- TASK TO COMPLETE
From the line containing "0.486 states/eV per atom." to the end of the listing, write out every line exactly; leave out everything else.

- GIVEN INFORMATION
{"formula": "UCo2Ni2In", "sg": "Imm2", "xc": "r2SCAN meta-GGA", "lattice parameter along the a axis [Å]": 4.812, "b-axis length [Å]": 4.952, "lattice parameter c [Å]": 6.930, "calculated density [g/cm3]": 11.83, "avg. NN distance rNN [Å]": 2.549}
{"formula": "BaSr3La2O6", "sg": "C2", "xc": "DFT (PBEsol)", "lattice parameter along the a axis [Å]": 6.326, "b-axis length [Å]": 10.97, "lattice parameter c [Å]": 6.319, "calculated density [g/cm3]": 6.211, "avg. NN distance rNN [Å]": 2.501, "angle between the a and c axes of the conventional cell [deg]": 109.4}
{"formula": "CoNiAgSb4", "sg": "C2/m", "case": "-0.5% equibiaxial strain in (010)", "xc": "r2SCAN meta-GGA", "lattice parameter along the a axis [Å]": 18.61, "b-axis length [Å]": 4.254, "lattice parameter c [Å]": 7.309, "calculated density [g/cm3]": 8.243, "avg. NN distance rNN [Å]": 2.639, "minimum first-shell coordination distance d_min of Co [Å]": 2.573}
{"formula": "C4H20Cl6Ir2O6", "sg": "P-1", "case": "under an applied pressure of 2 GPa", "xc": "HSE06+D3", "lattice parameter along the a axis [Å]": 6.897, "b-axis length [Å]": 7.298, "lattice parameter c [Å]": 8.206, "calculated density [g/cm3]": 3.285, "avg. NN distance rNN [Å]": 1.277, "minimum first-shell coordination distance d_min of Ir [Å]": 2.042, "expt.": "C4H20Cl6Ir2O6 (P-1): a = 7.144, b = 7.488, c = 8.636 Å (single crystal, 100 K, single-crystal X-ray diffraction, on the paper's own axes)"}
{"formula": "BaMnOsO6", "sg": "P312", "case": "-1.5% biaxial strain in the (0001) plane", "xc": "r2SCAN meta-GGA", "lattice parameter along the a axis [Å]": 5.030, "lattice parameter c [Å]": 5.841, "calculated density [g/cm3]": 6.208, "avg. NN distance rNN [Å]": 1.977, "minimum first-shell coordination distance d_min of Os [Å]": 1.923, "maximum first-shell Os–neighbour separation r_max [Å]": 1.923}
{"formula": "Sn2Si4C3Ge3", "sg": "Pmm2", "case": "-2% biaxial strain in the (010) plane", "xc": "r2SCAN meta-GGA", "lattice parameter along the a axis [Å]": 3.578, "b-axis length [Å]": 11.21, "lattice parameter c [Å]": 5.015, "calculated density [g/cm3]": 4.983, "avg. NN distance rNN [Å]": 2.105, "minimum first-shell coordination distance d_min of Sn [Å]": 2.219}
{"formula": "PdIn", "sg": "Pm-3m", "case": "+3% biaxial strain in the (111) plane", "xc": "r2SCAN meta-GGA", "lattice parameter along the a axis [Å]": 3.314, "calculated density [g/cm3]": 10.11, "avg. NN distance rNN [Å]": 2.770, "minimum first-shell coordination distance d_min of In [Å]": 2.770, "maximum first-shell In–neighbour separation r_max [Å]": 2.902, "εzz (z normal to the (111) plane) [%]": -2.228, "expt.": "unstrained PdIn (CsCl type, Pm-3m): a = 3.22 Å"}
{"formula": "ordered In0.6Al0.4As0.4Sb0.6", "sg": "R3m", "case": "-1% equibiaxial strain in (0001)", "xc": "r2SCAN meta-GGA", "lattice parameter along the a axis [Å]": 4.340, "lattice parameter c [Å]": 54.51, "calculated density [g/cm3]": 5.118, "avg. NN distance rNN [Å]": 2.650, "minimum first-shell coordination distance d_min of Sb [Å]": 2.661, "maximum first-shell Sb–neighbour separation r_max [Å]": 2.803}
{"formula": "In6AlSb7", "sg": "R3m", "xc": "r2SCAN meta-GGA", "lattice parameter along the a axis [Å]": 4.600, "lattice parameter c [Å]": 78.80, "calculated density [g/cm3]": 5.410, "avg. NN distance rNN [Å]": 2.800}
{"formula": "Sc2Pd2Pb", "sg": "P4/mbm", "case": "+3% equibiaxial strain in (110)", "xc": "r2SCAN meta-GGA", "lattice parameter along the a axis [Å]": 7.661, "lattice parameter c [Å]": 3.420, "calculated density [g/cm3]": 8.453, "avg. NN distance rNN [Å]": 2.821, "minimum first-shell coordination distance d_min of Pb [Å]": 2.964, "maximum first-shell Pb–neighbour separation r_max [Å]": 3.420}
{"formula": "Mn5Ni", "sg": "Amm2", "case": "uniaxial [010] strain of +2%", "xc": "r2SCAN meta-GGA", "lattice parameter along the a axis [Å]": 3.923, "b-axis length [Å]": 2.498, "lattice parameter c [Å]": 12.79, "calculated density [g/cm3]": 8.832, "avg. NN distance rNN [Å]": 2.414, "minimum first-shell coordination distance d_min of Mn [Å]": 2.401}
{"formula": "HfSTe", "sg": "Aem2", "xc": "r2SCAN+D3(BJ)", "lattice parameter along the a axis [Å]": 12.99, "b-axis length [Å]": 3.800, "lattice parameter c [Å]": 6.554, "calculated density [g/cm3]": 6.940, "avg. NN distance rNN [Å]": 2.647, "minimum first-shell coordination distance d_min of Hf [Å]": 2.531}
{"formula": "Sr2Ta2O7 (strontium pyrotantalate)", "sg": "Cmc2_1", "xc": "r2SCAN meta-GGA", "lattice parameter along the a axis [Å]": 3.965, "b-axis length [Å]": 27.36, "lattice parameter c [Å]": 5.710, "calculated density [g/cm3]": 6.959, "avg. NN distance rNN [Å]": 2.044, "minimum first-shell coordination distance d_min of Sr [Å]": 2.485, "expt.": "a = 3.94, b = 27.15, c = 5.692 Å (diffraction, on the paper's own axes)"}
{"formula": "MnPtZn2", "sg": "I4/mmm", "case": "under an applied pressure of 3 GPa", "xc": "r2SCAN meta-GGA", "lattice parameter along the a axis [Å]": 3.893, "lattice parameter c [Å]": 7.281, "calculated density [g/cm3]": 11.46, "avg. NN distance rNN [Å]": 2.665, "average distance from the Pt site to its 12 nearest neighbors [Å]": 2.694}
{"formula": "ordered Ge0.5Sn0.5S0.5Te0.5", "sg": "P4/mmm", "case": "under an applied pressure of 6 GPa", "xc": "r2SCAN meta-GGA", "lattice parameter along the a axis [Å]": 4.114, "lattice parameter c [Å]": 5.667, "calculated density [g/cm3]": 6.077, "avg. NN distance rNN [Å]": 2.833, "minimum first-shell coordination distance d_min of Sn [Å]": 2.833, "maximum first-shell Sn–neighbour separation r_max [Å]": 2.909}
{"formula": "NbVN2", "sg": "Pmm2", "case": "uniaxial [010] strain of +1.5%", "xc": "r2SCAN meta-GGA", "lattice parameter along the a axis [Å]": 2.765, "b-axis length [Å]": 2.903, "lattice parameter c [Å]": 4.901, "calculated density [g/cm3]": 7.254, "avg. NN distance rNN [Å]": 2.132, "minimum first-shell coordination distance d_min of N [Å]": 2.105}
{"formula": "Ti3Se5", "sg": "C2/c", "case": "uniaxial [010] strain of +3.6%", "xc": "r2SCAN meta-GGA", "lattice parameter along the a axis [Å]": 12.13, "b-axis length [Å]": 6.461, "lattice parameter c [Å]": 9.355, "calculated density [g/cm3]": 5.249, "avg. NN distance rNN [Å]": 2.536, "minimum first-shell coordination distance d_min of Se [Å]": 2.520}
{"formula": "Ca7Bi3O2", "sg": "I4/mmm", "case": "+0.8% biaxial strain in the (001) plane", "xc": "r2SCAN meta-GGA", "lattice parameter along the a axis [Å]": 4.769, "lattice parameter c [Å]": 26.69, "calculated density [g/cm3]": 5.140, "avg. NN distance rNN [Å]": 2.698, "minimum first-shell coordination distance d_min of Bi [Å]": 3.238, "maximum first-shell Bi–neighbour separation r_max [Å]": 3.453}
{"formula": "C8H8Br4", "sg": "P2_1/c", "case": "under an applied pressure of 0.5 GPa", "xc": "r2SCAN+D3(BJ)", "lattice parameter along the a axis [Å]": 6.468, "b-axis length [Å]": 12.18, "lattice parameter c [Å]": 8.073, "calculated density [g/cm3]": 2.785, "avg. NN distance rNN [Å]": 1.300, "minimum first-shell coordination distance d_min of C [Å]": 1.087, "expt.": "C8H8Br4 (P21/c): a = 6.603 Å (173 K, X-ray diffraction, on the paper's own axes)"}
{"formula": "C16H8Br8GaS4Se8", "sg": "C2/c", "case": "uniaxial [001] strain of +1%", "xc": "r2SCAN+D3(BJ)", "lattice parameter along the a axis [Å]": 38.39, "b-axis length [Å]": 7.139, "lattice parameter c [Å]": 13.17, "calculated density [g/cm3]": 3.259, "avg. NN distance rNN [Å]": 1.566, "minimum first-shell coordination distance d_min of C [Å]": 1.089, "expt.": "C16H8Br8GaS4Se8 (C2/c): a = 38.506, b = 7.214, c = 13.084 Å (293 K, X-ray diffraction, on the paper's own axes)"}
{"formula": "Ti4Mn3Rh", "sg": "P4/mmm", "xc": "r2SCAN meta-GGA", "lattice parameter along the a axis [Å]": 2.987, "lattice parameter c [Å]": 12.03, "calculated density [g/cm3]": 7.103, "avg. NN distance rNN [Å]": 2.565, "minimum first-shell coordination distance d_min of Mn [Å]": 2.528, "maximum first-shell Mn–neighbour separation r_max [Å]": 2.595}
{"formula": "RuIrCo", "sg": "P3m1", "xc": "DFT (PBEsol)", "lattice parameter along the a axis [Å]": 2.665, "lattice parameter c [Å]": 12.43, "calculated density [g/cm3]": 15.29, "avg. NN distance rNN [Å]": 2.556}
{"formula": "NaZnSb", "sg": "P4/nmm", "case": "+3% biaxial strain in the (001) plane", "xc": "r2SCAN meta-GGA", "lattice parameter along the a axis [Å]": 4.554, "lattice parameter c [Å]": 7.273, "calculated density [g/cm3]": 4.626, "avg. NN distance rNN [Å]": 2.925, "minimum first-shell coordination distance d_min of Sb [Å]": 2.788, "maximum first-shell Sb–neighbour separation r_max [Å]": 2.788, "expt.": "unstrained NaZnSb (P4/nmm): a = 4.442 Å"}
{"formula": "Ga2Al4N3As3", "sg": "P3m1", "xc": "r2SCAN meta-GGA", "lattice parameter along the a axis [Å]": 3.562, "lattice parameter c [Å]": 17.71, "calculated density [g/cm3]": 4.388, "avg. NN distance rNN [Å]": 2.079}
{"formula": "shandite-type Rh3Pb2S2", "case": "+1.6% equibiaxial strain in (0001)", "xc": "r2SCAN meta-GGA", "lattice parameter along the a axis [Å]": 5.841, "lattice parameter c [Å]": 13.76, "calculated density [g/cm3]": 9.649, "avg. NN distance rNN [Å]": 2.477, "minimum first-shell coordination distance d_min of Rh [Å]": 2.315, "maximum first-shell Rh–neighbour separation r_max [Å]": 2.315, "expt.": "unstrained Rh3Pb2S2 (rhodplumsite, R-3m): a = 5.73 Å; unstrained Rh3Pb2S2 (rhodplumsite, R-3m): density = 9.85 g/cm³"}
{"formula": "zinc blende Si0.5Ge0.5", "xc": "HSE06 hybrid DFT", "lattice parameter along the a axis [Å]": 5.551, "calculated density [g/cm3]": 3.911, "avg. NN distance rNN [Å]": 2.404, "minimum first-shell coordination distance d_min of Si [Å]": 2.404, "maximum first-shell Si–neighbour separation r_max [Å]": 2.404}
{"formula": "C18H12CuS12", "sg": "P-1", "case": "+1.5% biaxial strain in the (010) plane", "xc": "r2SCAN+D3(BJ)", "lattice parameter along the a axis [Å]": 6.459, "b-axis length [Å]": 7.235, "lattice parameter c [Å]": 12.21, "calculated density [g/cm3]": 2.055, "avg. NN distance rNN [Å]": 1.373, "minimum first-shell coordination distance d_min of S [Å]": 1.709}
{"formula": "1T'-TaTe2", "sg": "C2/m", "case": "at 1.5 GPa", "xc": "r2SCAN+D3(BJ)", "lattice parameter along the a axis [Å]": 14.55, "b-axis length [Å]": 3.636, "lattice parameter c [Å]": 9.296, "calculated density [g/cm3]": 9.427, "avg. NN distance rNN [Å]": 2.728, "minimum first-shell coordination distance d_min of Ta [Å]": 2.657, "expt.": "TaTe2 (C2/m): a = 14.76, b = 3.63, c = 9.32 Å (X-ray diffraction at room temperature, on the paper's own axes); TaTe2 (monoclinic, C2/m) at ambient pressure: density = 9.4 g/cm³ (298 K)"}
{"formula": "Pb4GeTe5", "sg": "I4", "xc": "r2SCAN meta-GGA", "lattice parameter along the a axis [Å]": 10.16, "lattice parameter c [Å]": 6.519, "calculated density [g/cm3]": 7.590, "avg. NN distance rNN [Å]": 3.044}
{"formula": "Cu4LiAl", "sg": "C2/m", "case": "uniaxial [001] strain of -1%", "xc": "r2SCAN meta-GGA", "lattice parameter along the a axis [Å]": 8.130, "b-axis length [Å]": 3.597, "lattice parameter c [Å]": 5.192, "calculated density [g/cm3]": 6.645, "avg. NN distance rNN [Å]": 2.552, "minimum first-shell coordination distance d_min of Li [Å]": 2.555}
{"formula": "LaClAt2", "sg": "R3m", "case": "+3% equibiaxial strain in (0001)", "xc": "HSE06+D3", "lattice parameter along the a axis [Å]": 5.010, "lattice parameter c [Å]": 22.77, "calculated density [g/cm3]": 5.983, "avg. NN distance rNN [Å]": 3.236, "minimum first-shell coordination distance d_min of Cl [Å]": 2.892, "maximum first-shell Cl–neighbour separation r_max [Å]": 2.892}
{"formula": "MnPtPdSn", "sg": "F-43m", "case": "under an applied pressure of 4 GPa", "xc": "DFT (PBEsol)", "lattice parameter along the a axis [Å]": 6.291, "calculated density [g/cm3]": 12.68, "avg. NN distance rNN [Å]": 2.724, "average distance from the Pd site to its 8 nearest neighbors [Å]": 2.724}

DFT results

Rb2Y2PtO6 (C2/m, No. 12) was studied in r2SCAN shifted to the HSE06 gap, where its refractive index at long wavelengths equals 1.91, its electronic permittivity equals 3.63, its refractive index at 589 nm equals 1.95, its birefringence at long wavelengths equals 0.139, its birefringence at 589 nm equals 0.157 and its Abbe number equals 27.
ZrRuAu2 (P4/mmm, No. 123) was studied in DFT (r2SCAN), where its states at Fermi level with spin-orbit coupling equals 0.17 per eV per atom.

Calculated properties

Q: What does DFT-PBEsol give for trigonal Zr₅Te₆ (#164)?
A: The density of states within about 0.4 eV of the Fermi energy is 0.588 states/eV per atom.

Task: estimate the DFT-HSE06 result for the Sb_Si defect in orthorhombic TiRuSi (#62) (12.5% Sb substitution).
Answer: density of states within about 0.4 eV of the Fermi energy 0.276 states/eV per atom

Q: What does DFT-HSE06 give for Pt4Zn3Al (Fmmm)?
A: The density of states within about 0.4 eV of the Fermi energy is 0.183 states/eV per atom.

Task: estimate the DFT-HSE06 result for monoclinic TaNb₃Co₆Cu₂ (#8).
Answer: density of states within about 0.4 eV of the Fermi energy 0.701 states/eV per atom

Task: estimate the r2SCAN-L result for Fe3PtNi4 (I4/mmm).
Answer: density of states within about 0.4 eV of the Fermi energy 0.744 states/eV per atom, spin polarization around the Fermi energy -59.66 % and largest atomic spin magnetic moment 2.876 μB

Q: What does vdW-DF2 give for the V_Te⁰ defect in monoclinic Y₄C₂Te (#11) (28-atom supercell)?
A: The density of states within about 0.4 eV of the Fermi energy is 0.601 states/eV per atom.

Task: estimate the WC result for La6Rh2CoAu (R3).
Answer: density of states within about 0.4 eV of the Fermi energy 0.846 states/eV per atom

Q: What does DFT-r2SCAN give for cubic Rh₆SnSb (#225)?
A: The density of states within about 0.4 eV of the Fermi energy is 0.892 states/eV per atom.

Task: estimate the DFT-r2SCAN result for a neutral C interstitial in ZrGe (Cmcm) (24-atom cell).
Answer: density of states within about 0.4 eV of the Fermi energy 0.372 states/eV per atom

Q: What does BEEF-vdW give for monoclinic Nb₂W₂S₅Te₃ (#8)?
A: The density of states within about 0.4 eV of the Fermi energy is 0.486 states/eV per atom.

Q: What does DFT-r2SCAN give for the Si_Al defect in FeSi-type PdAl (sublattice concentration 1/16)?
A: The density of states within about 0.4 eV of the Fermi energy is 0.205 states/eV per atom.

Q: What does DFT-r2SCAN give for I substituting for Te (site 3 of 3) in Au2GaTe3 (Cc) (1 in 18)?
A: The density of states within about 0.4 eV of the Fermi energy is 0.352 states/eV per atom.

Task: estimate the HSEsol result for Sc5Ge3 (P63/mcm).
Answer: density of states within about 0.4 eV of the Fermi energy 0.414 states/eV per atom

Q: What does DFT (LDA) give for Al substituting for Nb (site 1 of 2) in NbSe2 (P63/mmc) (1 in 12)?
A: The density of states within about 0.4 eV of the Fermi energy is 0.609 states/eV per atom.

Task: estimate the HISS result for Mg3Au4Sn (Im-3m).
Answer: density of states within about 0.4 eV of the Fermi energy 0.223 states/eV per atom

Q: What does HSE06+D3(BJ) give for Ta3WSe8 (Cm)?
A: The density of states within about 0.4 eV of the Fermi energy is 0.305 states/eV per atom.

- ANSWER TO THIS TASK
A: The density of states within about 0.4 eV of the Fermi energy is 0.486 states/eV per atom.

Q: What does DFT-r2SCAN give for the Si_Al defect in FeSi-type PdAl (sublattice concentration 1/16)?
A: The density of states within about 0.4 eV of the Fermi energy is 0.205 states/eV per atom.

Q: What does DFT-r2SCAN give for I substituting for Te (site 3 of 3) in Au2GaTe3 (Cc) (1 in 18)?
A: The density of states within about 0.4 eV of the Fermi energy is 0.352 states/eV per atom.

Task: estimate the HSEsol result for Sc5Ge3 (P63/mcm).
Answer: density of states within about 0.4 eV of the Fermi energy 0.414 states/eV per atom

Q: What does DFT (LDA) give for Al substituting for Nb (site 1 of 2) in NbSe2 (P63/mmc) (1 in 12)?
A: The density of states within about 0.4 eV of the Fermi energy is 0.609 states/eV per atom.

Task: estimate the HISS result for Mg3Au4Sn (Im-3m).
Answer: density of states within about 0.4 eV of the Fermi energy 0.223 states/eV per atom

Q: What does HSE06+D3(BJ) give for Ta3WSe8 (Cm)?
A: The density of states within about 0.4 eV of the Fermi energy is 0.305 states/eV per atom.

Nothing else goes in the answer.